Friday, December 10, 2021

Fairy Tale Fridays

What's that you say? You've never heard of Fairy Tale Fridays? If you're new to the neighborhood in the past five years, you probably haven't. But I used to post something about fairy tales at least twice a month on Fridays. And then it started to feel like a job, like extra homework I was being required to do on top of my regular reading. I decided it was time for a break. And now it's been over four years since I last posted. Will this be the start of the return of regular Fairy Tale Fridays? Probably not. But maybe often enough it won't be a complete surprise. 

Recently I read and reviewed Eowyn Ivey's The Snow Child, the story of a couple desperate for a child who one day build a snow child who comes to life. The story is based on the Russian fairy tale of Snegurochka in which the child built by the couple returns every winter. Ivey's story most closely resembles Arthur Ransome's version of the tale, which he called The Little Daughter of the Snow. In Ransome's version, the little girl attaches herself to a red fox, as she does in Ivey's adaptation, and is very much attuned to the forest.

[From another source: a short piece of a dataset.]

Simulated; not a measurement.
{"formula": "Ca3Rh2Zn9", "space_group": "Immm", "property": "orbital make-up of the electronic states", "method": {"name": "r²SCAN, with Löwdin's projections of the states", "program": "our DFT code", "known_error": "In our tests on 61 crystals, our DFT code and VASP agreed within 0.05 eV on a centre and 1 point on a share nine times in ten, but another choice of orbitals often changes a share by 10 to 60% of itself, and typically moves a centre by 0.1 eV, or by 0.3 for an early metal's d and 0.7 for a metal's p."}, "notes": ["Our DFT code projects the states on free atoms' orbitals, made orthogonal by Löwdin's method, and our own script averages over energy, so counts and shares are approximate.", "A shell's centre is the mean energy of the middle 80% of its filled states, over all its element's atoms, and its marks are the means around their 10% and 90% points. Its count includes its share of the bonds, so a formally empty shell has one too.", "In our tests against measurement (in arXiv:1505.05245 and arXiv:2007.11150), r²SCAN put the d states of Zn and Cd 1.6 to 3.2 eV too high.", "Energies are from the Fermi level, and states are counted down to −12 eV, or −17 for Zn 3d. A shell may have gaps between its marks, so its centre is a mean and needn't be a level. Weight in a distant band can pull a mark far out, and the centre too.", "Densities of states are of both spins, and are converged to about 5%, except beside narrow peaks and in dips. Those at the Fermi level are averaged over about 0.1 eV, so beside a steep edge they take in its tail.", "The empty d shell of Ca is projected on for the shares, and not for the counts.", "The d shell of Ca is wide enough to take in part of the neighbours' states, so its weight at the Fermi level can be too high."], "caution": "Some of these results are doubtful; see the notes after them.", "values": {"filled_shells": {"Rh 4d": {"electrons_per_atom": 8.9, "centre_eV": -2.17, "lower_mark_eV": -4.1, "upper_mark_eV": -1.0}, "Zn 3d": {"electrons_per_atom": 10.0, "centre_eV": -7.41, "lower_mark_eV": -7.9, "upper_mark_eV": -6.9}}, "states_at_the_fermi_level_per_eV_per_atom": 0.44, "mean_states_per_eV_per_atom_in_ranges_from_the_fermi_level": {"−1.5 to 0 eV": 0.48, "−0.3 to 0 eV": 0.51, "0 to 0.3 eV": 0.41, "0 to 1.5 eV": 0.44}, "shares_at_the_fermi_level_percent": {"Ca 3d": 24, "Rh 4d": 18, "Zn 3d": 1, "the rest": 57}, "states_at_the_fermi_level_per_eV_per_atom_of_its_element": {"Ca 3d": 0.49, "Rh 4d": 0.55, "Zn 3d": 0.008}}, "structure": {"cell": {"a": 4.253, "b": 9.144, "c": 12.797}, "sites": [["Ca", "2a", 0, 0, 0], ["Ca", "4i", 0, 0, 0.3049], ["Rh", "4h", 0, 0.1827, 0.5], ["Zn", "2d", 0.5, 0, 0.5], ["Zn", "8l", 0, 0.2794, 0.1198], ["Zn", "8l", 0, 0.3552, 0.3381]], "relaxed_in": "r²SCAN", "starting_structure": "a calculated one from the Alexandria database"}, "ground_state": {"method": "r²SCAN", "program": "our DFT code", "energy_above_hull_meV_per_atom": 25, "magnetic_order": "none"}, "notes_on_the_results": {"notes": ["Within 1.5 eV of the Fermi level the density of states, per eV and atom and averaged over about 0.1 eV, is highest (1.05) at the lower end of that range. Within 1.5 eV of the Fermi level it is lowest (0.36) at −0.60 eV.", "The rest of the states lies in shells that aren't named, such as most elements' outer s, or in no orbital, as between the atoms. At the Fermi level it is so large that the named shells are a poor description. Most metals' empty p shells aren't projected on, so their neighbours' counts and shares take in part of that weight."]}, "run_times": {"this_property": ["Our DFT code, r²SCAN single point with density of states, 2 runs (14 atoms, 9×9×9 k-mesh, 17×17×17 k-mesh for the density of states): 1.9 to 2.0 min each on 16 vCPUs (AMD EPYC).", "Of these, the runs added for the analysis of the shells (methods run: r²SCAN) used 32 vCPU-minutes.", "Of these, the runs added for the analysis of the Fermi level (methods run: r²SCAN) used 31 vCPU-minutes.", "A calculation may also rest on runs that weren't added for it."]}}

In Andrew Lang's version, Snowflake (from The Pink Fairy Book), the little girl becomes friends with the village children and melts suddenly when one spring while playing with the children around a bonfire. 

If you search for fairy tales about a snow child, however, you'll also find another iteration of the story which has many variations as well and seems to have been told in many countries. In it, a merchant (or sailor, or farmer) is often away on travels for months on end. One day he arrives home after a year (or years) to find a young child his wife claims is hers. Clearly the child cannot be his but the wife explains that away by saying that some time back she had fallen on ice (or played with snowballs or she swallowed a snowflake) and she became pregnant. In most of those stories, when the husband again heads off on his travels, he says he will take the boy along to teach him his ways. When he returns, the boy is not with him. When the mother asks what has become of her son, the husband answers, "he melted." Which we can be pretty sure, in this version of the story, he did not. 

One of the things that has always interested me is how fairy tales seem so universal, how the same stories appear in many different countries in their own interpretations. But this one seems unique to me in that it seems to have developed from one idea into two entirely different stories and then morphed into each countries own version. The wonder of oral story telling!